June 10, 2008
Thank you, Mr. Chairman for holding this meeting. I’m pleased that the Commission established the Energy Market Advisory Committee (EMAC). I’m also thankful to all of our committee members for taking the time to be with us today.
Our job as regulators is to ensure the integrity of these risk management markets—to make sure that they are honest markets. I’m told by staff that, as the futures market regulator, we are to be commodity-blind and price neutral. Well, I may not be “your father’s regulator” because I’m having a difficult time with that. I can’t help being very concerned about these energy markets and, in particular the crude oil market. I’m concerned about $140 a barrel oil. I know people who are literally choosing between food and fuel. They may not fill up their car tank because they need money to eat. That is a horrible situation and I can’t feel commodity-blind or price neutral about any of that.
So, we have been searching for answers as to what is going on in these important markets. Here’s what we do know: we have seen nothing like them ever before in history. But I feel somewhat like the blindfolded boxer. When the bell rings, I just start swinging. Some say the culprit behind exponential price increases is supply and demand. Others suggest it’s the devalued dollar and our extremely poor economy, and I agree that is having a significant impact. Maybe it has to do with the credit crisis, and perhaps it has to do with a move toward increasing securitization in the derivatives industry. Or, as I’ve suggested, maybe it’s related to trading in look-alike West Texas Intermediate Crude (WTI) Contracts, or maybe sovereign wealth funds have something to do with it. What is clear is that smart people disagree. There is no sufficient answer so far—but we are going to keep swinging. This is too important an issue not to.
Secretary Paulson is quoted in the press today as saying that speculators aren’t to blame for increases in oil prices. Perhaps the Secretary has a crystal ball, but I don’t, and given what I’m seeing and hearing in the markets and from market users, that seems to me to be a premature determination, at best. At worst, I think it would be a dereliction of our duties for us, the overseers of these markets, to ignore other possible reasons for price run-ups, and continue to fall back on reliance on “fundamentals.” Saudi Arabian officials are quoted today as saying that high prices aren’t justified by market data and fundamentals, and I think the Saudis know a little bit about the oil markets. The bottom line is, we need to investigate, in a comprehensive and probing manner, what is happening in these markets before making a rush to judgment about what is or what is not causing these extremely unusual price movements.
In April I gave a talk in London. I said that those involved in these markets could take a lesson from ancient glassmakers who worked to craft clear, transparent glass. Clear glass was likened to gold and wisdom. And, I said we needed more transparency in these markets. I’m very pleased and appreciative that since that time the CFTC is now receiving daily large trader reporting from InterContinental Exchange/UK via the Financial Services Authority (FSA) for the look-alike WTI contracts. This information will be extremely helpful to our work.

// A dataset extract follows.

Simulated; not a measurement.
{"material": "amorphous Zn₅₃In₂₂Ga₁₆Sn₉ oxide", "nominal_atomic_percent": {"Ga": 7.02, "In": 9.65, "O": 56.14, "Sn": 3.95, "Zn": 23.25}, "how_its_cells_were_made": "The learned potential PET-MAD-S 1.6 cooled 6 melts of about 100 atoms (starting temperature 2900 to 3500 K) at 66 to 660 K/ps, with its pressure corrected to DFT's, to 45% of their starting temperature, and then to 300 K in a few ps. VASP, in r²SCAN+rVV10 without spin, then relaxed each glass's atoms and volume at 0 K. Springs kept the hot anions from pairing. So fast a quench leaves more disorder than a real glass has, and the composition may really crystallise or unmix.", "cell": "Number 5 of 6. One cell's values scatter about the glass's.", "atoms_in_the_cell": {"Ga": 7, "In": 9, "O": 55, "Sn": 4, "Zn": 23}, "structure": {"method": "A learned potential's quench, last relaxed in r²SCAN+rVV10 by our DFT code.", "cubic_cell_side_angstrom": 10.564, "positions_angstrom": {"Ga": [[5.04, 9.97, 1.95], [3.72, 6.41, 4.4], [9.49, 7.81, 3.58], [6.0, 1.46, 10.21], [2.63, 6.48, 1.8], [2.26, 9.51, 3.25], [8.98, 5.49, 5.87]], "In": [[7.04, 10.52, 7.9], [7.26, 8.76, 0.87], [0.49, 0.88, 8.69], [2.97, 1.51, 1.82], [8.19, 2.97, 2.82], [5.04, 4.37, 1.59], [9.55, 8.38, 8.42], [4.89, 2.85, 4.75], [10.21, 4.67, 8.58]], "O": [[7.26, 4.77, 2.02], [5.58, 3.42, 10.27], [3.98, 10.43, 3.31], [4.93, 5.96, 2.98], [0.18, 8.86, 6.72], [10.31, 3.22, 2.28], [7.36, 6.19, 5.34], [7.47, 2.08, 8.95], [9.13, 4.18, 4.4], [1.15, 3.68, 5.22], [9.1, 6.35, 7.75], [3.31, 3.56, 8.03], [3.72, 5.62, 0.43], [0.84, 8.94, 9.31], [3.66, 1.46, 5.73], [0.5, 1.13, 6.41], [9.23, 10.48, 8.56], [9.25, 8.06, 0.21], [7.03, 10.33, 10.12], [4.56, 0.67, 0.61], [10.07, 6.19, 2.38], [8.53, 9.06, 4.76], [7.88, 7.49, 2.55], [10.49, 2.72, 9.31], [3.73, 8.12, 8.94], [9.07, 4.77, 10.32], [5.15, 8.49, 0.91], [9.17, 1.24, 3.91], [4.28, 2.86, 2.73], [1.52, 5.49, 8.71], [10.26, 6.56, 4.89], [2.59, 6.5, 6.12], [6.8, 10.12, 2.55], [5.45, 5.97, 8.12], [6.69, 2.15, 4.07], [1.6, 0.92, 3.37], [0.17, 9.03, 2.85], [4.12, 4.7, 5.26], [2.28, 9.9, 1.32], [6.05, 10.03, 5.69], [5.15, 0.69, 8.56], [7.44, 8.46, 7.68], [7.62, 2.06, 1.0], [2.26, 2.83, 0.41], [2.21, 5.17, 3.03], [10.34, 0.39, 0.68], [1.46, 7.19, 0.63], [2.87, 7.69, 3.21], [9.2, 3.9, 6.91], [2.47, 0.36, 8.39], [2.42, 9.31, 5.2], [8.11, 0.94, 6.28], [5.0, 7.41, 5.52], [6.96, 6.74, 10.43], [5.98, 3.48, 6.68]], "Sn": [[7.39, 0.28, 4.36], [8.57, 6.16, 1.07], [0.37, 4.73, 3.55], [0.55, 8.99, 0.75]], "Zn": [[9.67, 10.29, 5.99], [7.63, 3.54, 10.28], [9.91, 2.58, 5.54], [1.86, 1.82, 5.05], [2.66, 4.26, 9.78], [4.91, 7.02, 10.2], [0.36, 2.9, 0.57], [8.67, 0.86, 10.35], [7.23, 6.66, 8.49], [3.76, 1.72, 7.68], [6.72, 6.19, 3.47], [5.74, 5.4, 6.16], [5.18, 4.02, 8.44], [6.88, 8.16, 5.77], [7.64, 2.7, 7.11], [1.17, 7.61, 5.67], [4.08, 7.34, 7.22], [1.82, 10.0, 6.84], [3.84, 10.0, 9.62], [1.96, 7.28, 9.29], [2.51, 4.56, 6.51], [10.42, 0.72, 2.61], [4.23, 10.08, 5.22]]}}, "density": {"method": "The volume that VASP's r²SCAN+rVV10 gave after the learned potential's quench.", "known_error": "It was 4% from the measured density (root mean square) in 45 oxide glasses and dense films.", "g_per_cm3": 6.17}, "thermal_conductivity": {"method": "Calculated by the harmonic theory of Allen and Feldman, in r²SCAN+rVV10 without spin, by our plane-wave PAW DFT code. That relaxed the cell's atoms again at its volume, to 0.003 eV/Å, and found its force constants by perturbation theory, at 500 eV and Γ. They were interpolated to 4×4×4 wavevectors, with the long-ranged forces of the Born charges. A mode's diffusivity sums its couplings to the others by the heat flux, and we gave that sum's delta function a Gaussian's standard deviation of 1 meV, which is four spacings of the lower half of the modes. The modes have Bose–Einstein statistics, and the structure is frozen at every temperature. Anharmonicity, the long free paths of sound waves, any electrons' heat and a film's interfaces are left out.", "known_error": "It usually reads low, and it failed its check on films. For about 55 bulk oxide glasses at room temperature, it gave a median 0.8 of the measured value, and 0.65 to 1.1 for eight in ten. About a quarter of those were measured as diffusivities, which we multiplied by our own heat capacities. For 19 oxide and nitride films the median was 0.8 too, but that range was 0.5 to 1.6, and it predicted the changes between one laboratory's films no better than assuming none. In–Zn and In–Ga–Zn oxides read 0.45 to 0.75, and no oxide of Hf or Zr could be checked. Other temperatures are nearly unchecked, and the cold values can be much lower still, as Si₃N₄'s was at 100 K.", "at_300_k_w_per_m_k": 0.846, "along_x_y_and_z_at_300_k_w_per_m_k": [0.829, 0.878, 0.83], "by_temperature_w_per_m_k": {"100 K": 0.479, "150 K": 0.631, "200 K": 0.732, "250 K": 0.8, "300 K": 0.846, "400 K": 0.901, "500 K": 0.93, "600 K": 0.947}}, "dielectric_response": {"method": "Perturbation theory in r²SCAN+rVV10 by our DFT code, on a shifted 2×2×2 mesh, with the ions' part from the harmonic modes at Γ. One soft mode can dominate that part in a cell.", "known_error": "These weren't themselves checked against measurements. In 356 oxide cells both constants were a median 2% above those of a method in VASP, whose static constant erred by about 25% against measured oxides. That one was 1.6 to 1.8 times too high for five of nine films with much La or Zr, and only 0.4 to 0.6 of the four highest measured constants, those of Nb₂O₅, SrTa₂O₆, LaLuO₃ and a bismuth borate.", "electronic_dielectric_constant": 4.31, "static_dielectric_constant": 17.5, "mean_born_charges_e": {"Ga": 3.09, "In": 3.27, "O": -2.11, "Sn": 4.0, "Zn": 2.13}}, "notes_on_the_results": {"remarks": ["2 of the 6 melts showed Bragg peaks at first, and ended amorphous only when cooled again, faster."]}, "run_times": ["r²SCAN+rVV10 relaxation, perturbation theory with a field and Allen–Feldman sums in our DFT code (98 atoms): 567 s on 16 vCPUs (AMD EPYC)."]}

But, appreciative as I am of these new efforts, we must continue to look for answers. Every day our staff comes to work and does the best they can do to figure out what’s going on. Marshall McCloughan said, “you can’t move forward only using your rear view mirror.” Well, we certainly look to the past, but we need to try to look forward at these unprecedented markets. What I would like to hear from you, members of the EMAC is what we don’t know. What do you know that you think may be in the road ahead that we don’t know. What don’t we know?
It’s always comfortable and comforting to surround yourself with people who think like you, talk like you, act like you, and will tell you what you already know. But that’s not why we’re here today, and that’s not how we can benefit from meetings like this. We’re here to serve the American consumer and taxpayer, and they get the best service out of us when we act on the most comprehensive, up-to-date information available. That’s why we need to hear from you what we don’t already know. Many of you have traveled significant distances to attend this meeting, you’ve all taken time out of your schedules to be here today, and I appreciate those efforts. What I appreciate even more is hearing from you what you want to tell us that we haven’t heard before.
I’d like to follow the example of former Supreme Court Justice Lewis Powell in this regard. Justice Powell, a conservative southerner by any measure, was famous for hiring ultra-liberal clerks to assist him. He said that the conservative side of issues came naturally to him; he said he didn’t need to hear what he already knew. He said that what he needed was someone to tell him what he didn’t already know. And that’s what I’d like the take-away from today’s meeting to be: tell us what we don’t know, but need to hear. Tell us what doesn’t already present itself to us, tell us what we’re missing. And tell us where you think we’re going wrong, and tell us what you think we need to do to correct our course. That’s how we can best serve our constituency, the American consumers and businesses that rely on futures markets to discover price and manage risks, and that can benefit by your input in our decision-making. Thank you for your invaluable input today, and I’m ready to listen.